I looked around, suddenly aware that this formerly benign canyon held secrets too dear for me. The mountain lion’s tracks were everywhere. He or she held territory here — where humans daily intruded. Questions barreled through my mind: Where was it? When did it ambush? Why didn’t it eat more of this pair? When would it return? How have I walked this route scores and scores of times without seeing more evidence of large predators? Should I be singing right now?
I thought about all these things, and much more. And I sang. In a minor key.
Next day, Ranger Chris posted a sign at the trailhead: “MOUNTAIN LION ACTIVITY. Do not approach deer kill.
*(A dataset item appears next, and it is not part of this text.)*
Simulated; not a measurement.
{"formula": "TmAu2", "space_group": "I4/mmm", "property": "relaxed structure and ground state", "method": {"name": "SCAN", "program": "VASP 6.6.1", "in_general": "The crystal is relaxed with density functional theory in VASP, a plane-wave PAW code, using SCAN, a meta-GGA functional, with spin. DFT starts from a learned potential's guess (PET-MAD or PET-OMat) where that lies near the starting structure, and from the starting structure too where the guess goes far. A few collinear magnetic orders are tried wherever a moment survives, and the relaxation keeps the starting symmetry unless such an order lowers it. All this is at 0 K, for perfectly ordered crystals, without zero-point energy, spin–orbit coupling, a Hubbard U or long-range dispersion forces. VASP gives the energies, forces and stresses, and our own optimiser moves the atoms and the cell, with the stress corrected for the finite cutoff.", "caveats": ["Holding 4f in the core can leave false steps in formation energy against La and Lu, which keep it in the valence. We haven't measured them in SCAN. A frozen 4f shell overstates the lanthanides' contraction. In our r²SCAN tests against measured cells, insulators' volumes were typically 2% too large with Pr or Nd and 1 to 2% too small with Dy to Tm, against 0.5% too large with Y, La or Lu.", "Our PAW files hold the 4f electrons of Tm in the core, as those of a trivalent ion, so its 4f moments and levels are left out unless a method treats that shell by name."]}, "notes": ["Tm is calculated as trivalent, with its 4f electrons held in the core, so their moment and levels are left out.", "Holding 4f in the core can leave false steps in formation energy against La and Lu, which keep it in the valence. We haven't measured them in SCAN. A frozen 4f shell overstates the lanthanides' contraction. In our r²SCAN tests against measured cells, insulators' volumes were typically 2% too large with Pr or Nd and 1 to 2% too small with Dy to Tm, against 0.5% too large with Y, La or Lu."], "values": {"volume_Å3_per_atom": 19.54, "density_g_per_cm3": 15.94, "formation_energy_eV_per_atom": -1.086, "band_gap_eV": 0.0, "magnetic_order_without_4f_moments": "none"}, "structure": {"cell": {"a": 3.644, "c": 8.828}, "sites": [["Tm", "2a", 0, 0, 0], ["Au", "4e", 0, 0, 0.3355]], "relaxed_in": "SCAN", "starting_structure": "a measured one from the Crystallography Open Database", "before_relaxation": {"space_group": "I4/mmm", "cell": {"a": 3.644, "c": 8.896}, "sites": [["Tm", "2a", 0, 0, 0], ["Au", "4e", 0, 0, 0.333]]}}, "measured": ["Measured at an unlisted temperature: a = 3.644 Å and c = 8.896 Å (Atoji, The Journal of Chemical Physics, 1970; COD 1510472). The relaxed volume is 0.8% smaller. In the measured cell, the relaxed fractional coordinates put every atom within 0.03 Å of its measured place."], "notes_on_the_results": {"notes": ["Relaxed TmAu₂: space group I4/mmm, 3 atoms in the primitive cell, 19.54 Å³ per atom, 15.94 g/cm³", "Neighbours: Tm has 10 Au at 2.96 Å and 4 Tm at 3.64 Å. Au has 5 Au (1 at 2.90 and 4 at 2.99 Å) and 5 Tm at 2.96 Å.", "Formation energy: −1.086 eV per atom, from hcp Tm (space group P6_3/mmc, with weak ferromagnetic 5d moments in SCAN) and fcc Au (space group Fm-3m).", "Magnetism: no moments. No lower state came from starting with parallel spins. Tm's 4f moment is left out, since its 4f electrons are held in the core.", "Band gap (SCAN): none, so it is a metal. The density of states at the Fermi level, averaged over about 0.1 eV, is 0.30 per eV per atom."]}, "run_times": {"this_calculation": ["VASP, SCAN single point, 3 runs (3 atoms, light settings): from 22 s (400 k-points) to 75 s (400 k-points, spin-polarised) on 4 vCPUs, summing to 2.3 min.", "The learned potential PET-OMat, finite-difference Hessian to precondition DFT's relaxation, 2 runs (3 atoms): 7 s each on 4 vCPUs.", "VASP, SCAN relaxation (3 atoms, 400 k-points, 3 steps): 2.7 min on 4 vCPUs (AMD EPYC).", "VASP, SCAN relaxation (3 atoms, 1,944 k-points, 3 steps): 1.9 min on 16 vCPUs (Intel Xeon).", "VASP, SCAN single point with band energies (3 atoms, 864 k-points, bands at 184 k-points): 2.9 min on 4 vCPUs (AMD EPYC).", "Together these used 64 vCPU-minutes."]}}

Do not hike alone.” Hiking down a couple miles, he warily dragged the still-not-eaten bodies out of the main trail area onto a reedy bank under some cottonwoods — not to spare visitors the agony of seeing Real Life, but to minimize the chance of any potential conflicts between them and Felis concolor.
Maybe the cat won’t come back; coyotes and ravens will feast. Maybe human intrusion was too much for the hunter. Sad as it is, the deaths were not in vain; we have plenty of deer, and the circle of life continues. One thing is certain: I won’t hike with the same airy abandon to which I’m accustomed. I am not at the top of the food chain.